Despite the comedic crowd action (and completely unnecessary sing-alongs--what is it with kids and sing-alongs? I just don't get it. Who sings this song? The Shins. That's what I thought. Let's keep it that way.), the Shins were solid. Like I mentioned, they're capable fellows. Still, I've been trying to figure out the problem with the show. It's difficult to pinpoint the exact shortcomings, but let me say this: The Shins need to get off the road. They know their songs too well. They're too comfortable with them. And whether they lack the skill, mischief or adventure required to dismantle and rediscover their catalog, or they're just plain road-weary, they need to take some time and figure out where they stand. They plowed through song after song without any noticeable improvements or diversions. Nearly every song was album-quality. Some a li'l better, some a li'l worse--but no thrilling departures.

And that might be the underlying void--there's no tension at a Shins show. The crowd is pleased just to be able to tell their friends they were there (or to text-message their friends while the band is playing an encore--saw girls in the front row doing just that). And the band is content to play their hits and semi-hits and collect some cash. I don't blame the Shins for making a li'l bread and quitting their day jobs. In the end, a break is a break and taking advantage of it may make them a better band. But for now, there's no drama. I never felt like things might spin out of control. I'm a biased Wilco-head, but at several points in a Wilco show, I'm afraid that one misstep could lead to a full-blown implosion and that the roof might fall in on my head. Not so with the Shins. The closest thing to danger is the fear that the chubby keyboardist might keep on talking well into the night.

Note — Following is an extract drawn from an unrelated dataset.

["O", 0.8471, 0.1644, 0.9653], ["O", 0.8866, 0.5397, 0.9117], ["Al", 0.5732, 0.1493, 0.9399], ["O", 0.433, 0.842, 0.8693], ["O", 0.5216, 0.0063, 0.9641], ["O", 0.5861, 0.938, 0.8181], ["O", 0.491, 0.5182, 0.9653], ["O", 0.2986, 0.5191, 0.7809], ["O", 0.9605, 0.8055, 0.6866], ["O", 0.5056, 0.9932, 0.6416], ["Al", 0.997, 0.6732, 0.6594], ["Al", 0.4086, 0.8876, 0.8333], ["O", 0.8658, 0.1432, 0.7984], ["Al", 0.418, 0.2837, 0.7237], ["Al", 0.7376, 0.1148, 0.8261], ["O", 0.5647, 0.7561, 0.748], ["O", 0.7387, 0.6428, 0.7262]]}, "definitions": "The barrier for holes is the channel's valence edge less the insulator's, and that for electrons is the insulator's conduction edge less the channel's. By our own rule, the glass's valence edge passes over one filled level for every 20 anions, which in oxides usually puts it 0.2 to 0.7 eV under the highest, and with nitrogen can put it further. Its conduction edge passes over up to as many empty levels that are spread over fewer than ten atoms.", "run_times": ["r²SCAN and HSE06 on the channel's crystal (8 atoms): 8 s on 16 vCPUs (Intel Xeon).", "melt, quench and vibrations of the glass with PET-MAD, 6 runs (110 atoms): 1,191 to 2,491 s each on 4 vCPUs (AMD EPYC, Intel Xeon).", "r²SCAN relaxation of the glass in the DFT code, 6 runs (110 atoms): 117 to 290 s each on 16 vCPUs (AMD EPYC).", "levels of the glass in the DFT code, once with HSE06 and twice with dielectric-dependent PBE0, 6 runs (110 atoms): 220 to 383 s each on 16 vCPUs (AMD EPYC, Intel Xeon).", "melt and quench of the insulator on the channel with PET-MAD, 10 runs (280 atoms): 1,206 to 1,524 s each on 16 vCPUs (AMD EPYC, Intel Xeon).", "r²SCAN relaxation of the stack in the DFT code, 10 runs (376 atoms): 154 to 512 s each on 16 vCPUs (AMD EPYC, Intel Xeon)."]}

This isn't to say that there were no highlights. New Slang is still a great song. And I couldn't help but feel a touch jealous of the under-20 crowd to whom the song seemed to mean so much. They've taken Natalie Portman at her word and pretend to grasp the even the difficult lines: "Godspeed all the bakers at dawn/May they all cut their thumbs/And bleed into their buns." What's James Mercer saying? No one knows, but gee, it sure sounds pretty. And the blistering closer "So Says I" with the unparalled "Woo-hoo-ooh-hoo" payoff even had this leadfooted jerk tapping his toes and bobbing his head.

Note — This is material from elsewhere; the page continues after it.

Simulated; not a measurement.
{"formula": "FeInUS3", "space_group": "Cmcm", "property": "plasma frequency and Fermi velocity", "method": {"name": "r²SCAN", "program": "The DFT code and BoltzTraP2 26.3.1", "known_error": "In our tests on 28 metals, its plasma frequencies missed the measured ones by 13% in the median and were mostly too high, most of all in the magnets Fe and FeSn, at 1.7 and 2.6 times the measured."}, "notes": ["BoltzTraP2 interpolated the bands from 339 irreducible k-points. The sums over the Fermi surface are at 300 K, without spin–orbit coupling. The plasma frequency is Drude's, unscreened. All electrons are taken to have one mean free path λ, which isn't calculated. Correlations that make electrons heavier are left out.", "In reality an actinide's 5f bands are much changed by spin–orbit coupling and by correlation, which are left out, so these figures are only a rough guide wherever those bands reach the Fermi level.", "These are the figures of the magnetic order that is given, and can change much with that order.", "The remaining notes are on the crystal's structure and ground state.", "A partly filled 5f shell has several states in r²SCAN, and a calculation can end in one that is up to 0.1 eV per atom above the lowest, with another gap and another ranking of the magnetic orders. In our tests, r²SCAN's volumes for metals with moments on uranium ran from 4% too small to 7% too large.", "DFT can miss strong correlation in the 5f bands of uranium, so the real states at the Fermi level may be quite different.", "Without a U, r²SCAN can turn an insulating sulfide or selenide with moments into a metal, as r²SCAN did GaV₄S₈ in our tests, though most such metals had no gap in HSE06 either.", "r²SCAN can give a metal moments that are too large, or that the real one lacks, and can choose the wrong order.", "r²SCAN puts the magnetic metals Cr, Fe and Co too low in energy beside many of their compounds, so this crystal's energy above the hull may be too high."], "caution": "The crystal's structure or ground state is in some doubt; see the notes after the results.", "values": {"plasma_frequency_eV": 1.8, "rms_fermi_velocity_1e5_m_per_s": 2.6, "resistivity_times_mean_free_path_1e-16_ohm_m2": 43.2, "lowest_plasma_frequency_eV": 0.46, "highest_plasma_frequency_eV": 2.64, "resistivity_times_mean_free_path_along_best_axis_1e-16_ohm_m2": 20.5, "resistivity_times_mean_free_path_along_worst_axis_1e-16_ohm_m2": 457, "spin_polarisation_of_current_percent": -100}, "structure": {"cell": {"a": 3.852, "b": 14.446, "c": 10.347}, "sites": [["Fe", "4c", 0, 0.468, 0.25], ["In", "4c", 0, 0.7552, 0.25], ["U", "4a", 0, 0, 0], ["S", "4c", 0, 0.0619, 0.25], ["S", "8f", 0, 0.3751, 0.0692]], "relaxed_in": "r²SCAN", "starting_structure": "a calculated one from the Alexandria database"}, "ground_state": {"method": "r²SCAN", "program": "dft", "energy_above_hull_meV_per_atom": 93, "magnetic_order": "ferrimagnetic", "kind_of_order_is_decided_in_this_method": false}, "notes_on_the_results": {"notes": ["The plasma frequency is 2.64 eV along a, 1.58 along c and 0.46 along b, with a root mean square of 1.80.", "The resistivity times λ is 20.5 × 10⁻¹⁶ Ω m² along a, 54.3 along c and 457 along b, with a harmonic mean of 43.2.", "The mean plasma frequency is 0.00 eV for the majority spin and 1.80 eV for the minority spin, which add in squares. In these sums the two spins have 0.00 and 0.44 states per eV and atom. With one relaxation time, the current's spin polarisation is 100%, in favour of the minority spin.", "The remaining notes are on the crystal's structure and ground state.", "The ground state's moments on uranium are the spins alone, without the orbital moments that spin–orbit coupling brings. The real moments on uranium, and their order, may be quite different, and in many such metals they vanish.", "The magnetic order is undecided, since the lowest states are too close to rank with confidence.", "Its orders lie further apart than couplings of spins could put them, mostly by their fillings of the 5f orbitals, so the order is in doubt."]}, "run_times": {"this_property": ["r²SCAN single point with band energies, 5 runs (12 atoms, 320 k-points, spin-polarised): from 50 s (bands at 320 k-points) to 4.0 min (bands at 339 k-points) on 16 vCPUs, summing to 9.6 min.", "BoltzTraP2, band interpolation and Boltzmann transport, 3 runs (12 atoms, 8 bands): from 3 s (66 irreducible k-points) to 3 s (339 irreducible k-points) on 4 vCPUs (Intel Xeon), summing to 9 s.", "Together these used 2.6 vCPU-hours."]}}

There's hope for the Shins. Mercer is a fantastic singer with a voice that creeps into what the Am Idol judges would call the "upper register" and the band plays a tight set. The keyboard player needs someone to stand behind him and whisper "Less talk, more rock, son" but that's a cosmetic fix. Worse bands have risen to greater heights. The Shins are still infants and perhaps I should cut them some slack. But it's no sin to hold an artist (or band) to a higher standard based on phenomenal studio work.

The Shins just need to be brave. They can cut away and build back up. They can rinse and repeat. If I can smile through a night of improbable indie marketing and shaggy-haired head flips (gotta keep the mop outta the eyes and perfectly flipped), then anything is possible.

3 comments:

A said...

Hey, I like your blog. I agree with what you say about the nerdiness suddenly becoming cool. I am so there and have been for years. Why couldn't it have become cool in 1987?

BM, The Necessary Movement said...

Yes cool blog I agree to the second power!! I am not a Shins fan but comapred to maroon5 i am a huge shins fan!!!!!!!!

Glasses part of a wardrobe when not needed scares me as much as primetime TV

people scare me.
i am now very afraid and I must go cower under someone elses bed

cool blog i say again!

cheers

Dainon said...

Wait, how do you do the Rock On sign again?